My preoccupations as a writer do seem to revolve around those two themes. The novel Deep Time could be considered the ultimate in exotic excursions; three of the stories in my collection Exotic Excursions involve prehistoric creatures; while my work in progress is certainly – from the perspective of two major characters – an experience of the exotic but also involves prehistoric life, albeit on a more modest scale than in Deep Time.

I’m well aware that the word ‘exotic’ is like a red rag to a bull when it comes into the sights of postcolonialist critics. It’s a concept symbolic of obsolete colonialist attitudes that it’s routine to judge harshly. In the introduction to Exotic Excursions I defended the continuing appeal of the exotic when handled in a mindful way that exposes the vulnerabilities of the Western observer and is cognizant that perceptions of the other as exotic work both ways. Underneath this ethical mindfulness, for me, sits a fascination with difference – not only in people and culture, but in landscape and natural history as well.
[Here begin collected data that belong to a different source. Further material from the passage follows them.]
Tetragonal SrWNiAs2 from first principles

SrWNiAs2 was derived from SrVNiAs2 (I-4m2) by replacing V by W.

Structure relaxed by PBEsol in the program VASP. Also run on that structure: the hybrid HSE06 (our DFT code). Relaxed separately: the machine-learned potential MACE-MPA-0 and r2SCAN (our DFT code).

Computing times, on virtual CPUs of a shared AMD EPYC server
Method | k-points | One run
PBEsol (VASP) | 10×10×10 | not given
rMS-RPBEl (VASP) | 10×10×10 | not given
r2SCAN (our DFT code) | 10×10×10 | 44 s on 1 CPU
HSE06 (our DFT code) | 8×8×8 | 67 s on 6 CPUs
HISS (our DFT code) | 8×8×8 | 75 s on 6 CPUs
HSE06 (VASP) | 8×8×8 | not given
MACE-MPA-0 | n/a | under 1 s on 1 CPU
PBEsol+DMFT (w2dynamics) | 10×10×10 | not given
One run is the wall time to compute the 5-atom cell from scratch, at fixed geometry with those k-points, plus any analysis of its bands, orbitals and charges, which differs between methods. HSE06 (VASP) takes its exact exchange from every second k-point along each axis. DMFT's k-points and times are for primitive cells, which can have fewer atoms, and one run covers its bands and all the iterations of its loop.

The properties listed below are for a state with no moment on Ni. HSE06 tends to make a metal's bands too wide and its moments too large, so a GGA is often nearer to measurement. The density of states is a broadened average over interpolated bands, and can be 20% or more from the value at the Fermi level itself.

The crystal is tetragonal (I-4m2). Its primitive cell in JSON:
{"lattice_angstrom": [[0.0, -3.9554, 0.0], [-3.9554, 0.0, 0.0], [1.9777, -1.9777, -6.2651]], "species": ["W", "Ni", "As", "As", "Sr"], "fractional": [[0.25, 0.25, 0.5], [0.75, 0.75, 0.5], [0.3642, 0.6358, 0.2716], [0.6358, 0.3642, 0.7284], [0.0, 0.0, 0.0]]}

At 0 K, r2SCAN finds no imaginary vibration at the zone centre.

Property | Method and value
Formation energy (eV/atom) | PBEsol gives −0.431, MACE-MPA-0 gives −0.433, r2SCAN gives −0.501
Volume per atom (Å³) | PBEsol gives 19.60, MACE-MPA-0 gives 20.35, r2SCAN gives 20.16
Bulk modulus (GPa) | MACE-MPA-0 gives 74, r2SCAN gives 80
Density of states at E_F (states/eV per atom) | PBEsol gives 0.77, HSE06 gives 0.56, r2SCAN gives 0.72
Shear modulus (GPa) | MACE-MPA-0 gives 24, r2SCAN gives 25
Debye temperature from elasticity (K) | MACE-MPA-0 gives 215, r2SCAN gives 217

It has no band gap in PBEsol, and the states at the Fermi level are mainly W d and Ni d. It has none in HSE06 or HISS either. Dynamical mean-field theory (PBEsol+DMFT in w2dynamics; U = 8.5 eV and J = 0.93 eV on Ni d; a static U of 2 eV on As p) describes the paramagnet at 600 K. Such results depend on U and J, and some true Mott insulators stay metals. The paramagnet is a Fermi liquid. It has a mass enhancement of 1.1 and no large unscreened d moment.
CsLiTeBr2Cl4 (C2)

CsLiTeBr2Cl4 was modelled from CsLiTeCl6 (P312) by replacing 33.3% of the Cl by Br in an ordered pattern.

Method
PBEsol: plane-wave DFT (GPAW), gave the structure
HSE06: hybrid DFT (VASP), relaxed for itself
SevenNet-l3i5+D3(BJ): machine-learned potential, relaxed for itself

Computing times, on virtual CPUs of a shared Intel Xeon server
Method | k-points | One run
PBEsol (GPAW) | 5×5×3 | 2.1 min on 2 CPUs
HSE06 (VASP) | 3×3×2 | not given
SevenNet-l3i5+D3(BJ) | n/a | under 1 s on 1 CPU
One run is the wall time to compute the 9-atom cell from scratch, at fixed geometry with those k-points, plus any analysis of its bands, orbitals and charges, which differs between methods. Semilocal runs correct the energies, forces and stresses of HSE06 (VASP) for a coarse k-mesh, and a single run's time leaves them out.

Spin-orbit coupling is left out of the properties listed below, though the crystal holds Te. The formation energy's elemental references include the Br2 molecule. The HSE06 k-mesh is coarse, which can put its gap about 0.05 eV off.

Structure
The crystal is monoclinic (C2). Its primitive cell in POSCAR format:
CsLiTeBr2Cl4
1.0
6.7913 0 0.1994
-3.3957 5.7275 -0.0997
0.2306 0 7.7852
Li Cl Br Te Cs
1 4 2 1 1
Direct
0.3403 0.6805 0.5
0.3511 0.0126 0.6761
0.6104 0.6359 0.6797
0.0256 0.6359 0.3203
0.6614 0.0126 0.3239
0.9793 0.3778 0.7225
0.3984 0.3778 0.2775
0.6711 0.3423 0.5
0.9623 0.9246 0

Properties
Property | Method and value
Band gap (eV) | PBEsol gives 2.76, HSE06 gives 3.56
Formation energy (eV/atom) | PBEsol gives −1.242, HSE06 gives −1.195, SevenNet-l3i5+D3(BJ) gives −1.304
Volume per atom (Å³) | PBEsol gives 33.62, HSE06 gives 35.50, SevenNet-l3i5+D3(BJ) gives 33.84
Bulk modulus (GPa) | PBEsol gives 13, SevenNet-l3i5+D3(BJ) gives 12
Harmonic-mean electron mass (m_e) | PBEsol gives 1.477
Shear modulus (GPa) | PBEsol gives 4, SevenNet-l3i5+D3(BJ) gives 4

In PBEsol the gap is indirect; the valence edge is mainly Br p, Cl p and Te s; the conduction edge is mainly Te p and Br p.

Stability
At 0 K, PBEsol finds no imaginary vibration at the zone centre.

Crystal record: Ba3EuO4 (Pm-3m)

Ba3EuO4 was derived from EuO (Fm-3m) by replacing 75% of the Eu by Ba in an ordered pattern.

How was it computed?
The geometry is from PBE (420 eV cutoff) under symmetry constraints. Values from the machine-learned potential MACE-MPA-0 follow a separate relaxation.

Computing times, on virtual CPUs of a shared Intel Xeon (Granite Rapids) server
Method | k-points | One run
PBE | 8×8×8 | 62 s on 1 CPU
HSE06 | 4×4×4 | 3.3 min on 2 CPUs
MACE-MPA-0 | n/a | under 1 s on 1 CPU
One run is the wall time to compute the 8-atom cell from scratch, at fixed geometry with those k-points, plus any analysis of its bands, orbitals and charges, which differs between methods.

A machine-learned potential finds that this structure, once disturbed, distorts and gains at least 27 meV per atom. PBE often misses the gap of magnetic compounds like this one. PBE: Without U the 4f levels lie too near the Fermi level. Bulk Ba3EuO4 was computed with parallel spins. At its relaxed geometry under PBE, the lower of two antiparallel starts ends within 15 meV per magnetic atom, so the true order is left open.

Where are the atoms?
Cubic, Pm-3m (No. 221), with a = 5.470 Å
O 3c (0, 1/2, 1/2), 1a (0, 0, 0)
Ba 3d (0, 0, 1/2)
Eu 1b (1/2, 1/2, 1/2)

Ba has 6 O at 2.73 Å; Eu has 6 O at 2.73 Å.

What does the calculation predict?
Property | PBE | MACE-MPA-0
Formation energy (eV/atom) | −2.522 | −2.615
Spin moment per atom (μB) | 0.87 | n/a
Volume per atom (Å³) | 20.46 | 20.77
Bulk modulus (GPa) | 73 | 70
Shear modulus (GPa) | 39 | 39
Debye temperature from elasticity (K) | 301 | 301

It has no band gap in PBE.

What is known of its stability?
At 0 K, PBE finds it unstable, with imaginary vibration at the zone centre (down to 175i cm⁻¹).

Computed properties of TiNbMo2 (P4/mmm)

This crystal was built from TiTaMo2 (P4/mmm; itself made from Ta by substitution) by replacing Ta by Nb.

PBEsol: plane-wave DFT (VASP), gave the structure
PET-MAD-S 1.6: machine-learned potential, relaxed for itself

Computing times, on virtual CPUs of a shared server
Method | k-points | One run
PBEsol (VASP) | 11×11×6 | not given
r2SCAN (Quantum ESPRESSO) | 11×11×6 | 4.7 min on 2 CPUs
PET-MAD-S 1.6 | n/a | under 1 s on 1 CPU
One run is the wall time to compute the 4-atom cell from scratch, at fixed geometry with those k-points, plus any analysis of its bands, orbitals and charges, which differs between methods.

The plasma energy is the unscreened one, from the bands' slopes on the Fermi surface, which was sampled on a fine grid of its own, and not on the k-mesh. It is not the plasmon's energy, which is shifted by transitions between bands. Among metals that have been measured, Drude fits to optical data mostly come within 10% of such values for simple and noble metals. They are up to about 40% lower for transition metals and their compounds, and lower still for strongly correlated ones. The mean over directions is a root mean square. The product ρλ of resistivity and mean free path follows from the Fermi surface alone, which was sampled on a fine grid of its own, and not on the k-mesh. It assumes one mean free path λ for all electrons, and gives neither ρ nor λ by itself. The smaller it is, the less resistivity a thin film's or wire's surfaces add. As a guide to real films it is rough: among metals that have been measured, fits to resistivity against thickness match it for some, and are larger for most, at times tenfold. The mean over directions is a harmonic one.

The crystal is tetragonal (P4/mmm). Its primitive cell in POSCAR format:
TiNbMo2
1.0
3.163 0 0
0 3.163 0
0 0 6.3123
Ti Mo Nb
1 2 1
Direct
0 0 0.5
0.5 0.5 0.2509
0.5 0.5 0.7491
0 0 0

Property | PBEsol | PET-MAD-S 1.6
Formation energy (eV/atom) | −0.095 | −0.088
Volume per atom (Å³) | 15.79 | 16.45
Drude plasma energy (mean over directions), in eV | 7.62 | n/a
Resistivity times mean free path, ρλ (mean over directions), in 10⁻¹⁶ Ω m² | 5.20 | n/a

It has no band gap in PBEsol, and the states at the Fermi level are mainly Mo d and Ti d.

At 0 K, PBEsol finds no imaginary vibration at the zone centre.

Zr4CoAg (P4/mmm)

Zr4CoAg was modelled from Ti4CoAg (P4/mmm; itself a constructed crystal) by replacing Ti by Zr.

How was it computed?
Structure relaxed by r2SCAN in a DFT program. Relaxed separately: the hybrid HSE06 and PBEsol.

Computing times, on virtual CPUs of a shared AMD EPYC server
Method | k-points | One run
r2SCAN | 14×14×4 | 1.7 min on 1 CPU
PBEsol | 14×14×4 | 71 s on 1 CPU
r2SCAN+rVV10 | 14×14×4 | 75 s on 1 CPU
HSE06 | 11×11×3 | 39 s on 8 CPUs
PBEsol+DMFT (w2dynamics) | 12×12×4 | not given
One run is the wall time to compute the 6-atom cell from scratch, at fixed geometry with those k-points, plus any analysis of its bands, orbitals and charges, which differs between methods. DMFT's k-points and times are for primitive cells, which can have fewer atoms, and one run covers its bands and all the iterations of its loop.

r2SCAN tends to overstate a metal's moments. HSE06 tends to make a metal's bands too wide and its moments too large, so a GGA is often nearer to measurement. The density of states is a broadened average over interpolated bands, and can be 20% or more from the value at the Fermi level itself. Bulk Zr4CoAg was computed with parallel spins. At its relaxed geometry under PBEsol, one antiparallel start ends within 15 meV per magnetic atom, so the true order is left open. That test may not hold for r2SCAN, which finds much larger moments.

Where are the atoms?
data_Zr4CoAg
_symmetry_space_group_name_H-M 'P4/mmm'
_symmetry_Int_Tables_number 123
_cell_length_a 3.225
_cell_length_b 3.225
_cell_length_c 11.524
_cell_angle_alpha 90
_cell_angle_beta 90
_cell_angle_gamma 90
loop_
_atom_site_label
_atom_site_fract_x
_atom_site_fract_y
_atom_site_fract_z
Zr1 0 0 0.3267
Zr2 0.5 0.5 0.1408
Co1 0 0 0
Ag1 0.5 0.5 0.5

What is known of its stability?
At 0 K, r2SCAN finds no imaginary vibration at the zone centre, though the machine-learned potential SevenNet-l3i5 finds it unstable against strain.

What does the calculation predict?
Property | r2SCAN | HSE06 | PBEsol
Formation energy (eV/atom) | −0.165 | −0.225 | −0.168
Spin moment per atom (μB) | 0.19 | 0.20 | 0.09
Volume per atom (Å³) | 19.98 | 20.20 | 19.08
Bulk modulus (GPa) | n/a | n/a | 121
Density of states at E_F (states/eV per atom) | 0.54 | 0.41 | 0.69

It has no band gap in r2SCAN, and the states at the Fermi level are mainly Zr d. It has none in HSE06 either. Dynamical mean-field theory (PBEsol+DMFT in w2dynamics; U = 7.3 eV and J = 0.88 eV on Co d) describes the paramagnet at 600 K. Such results depend on U and J. The paramagnet is a metal whose quasiparticles are damped, so its mass enhancement is rough. It has a mass enhancement of 1.6 and no large unscreened d moment.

A fascination that is not motivated, à la Edward Said, by the wish to dominate and exploit, but is intrinsic to itself and can motivate a love of the other, a wish for their well-being, a desire for connection – so that, for example, one votes to stay in the European Union rather than abandon it, or one treats immigrants kindly rather than framing them as a threat.

They say that the past is another country, and the past of one’s own culture can seem as exotically other as distant countries. If you happen to be English, like me, listen to some medieval English music and you’ll see what I mean. The same applies to the future as imagined by science fiction.

As the term ‘deep time’ becomes ever more in vogue, it’s sometimes being used to refer to the antiquity of human civilisation. I think this is a misuse of the term – unless you’re talking about Homo habilis. ‘Deep time’ refers to the past not thousands but millions of years ago. But here again the appeal of imagining such distant epochs bespeaks the exotic. I remember well my first book about prehistoric mammals: how fascinating it was to learn about animals that had some relation with those you could see in the zoo but yet were different in sometimes subtle and sometimes startling ways.

For now, I think I’ll keep the name of my blog as it is. For one thing, changing it would probably bugger up the metadata in horrifying ways beyond my comprehension. For another, if I named my blog after my two existing books of contemporary fiction, what would I do when the next one comes out?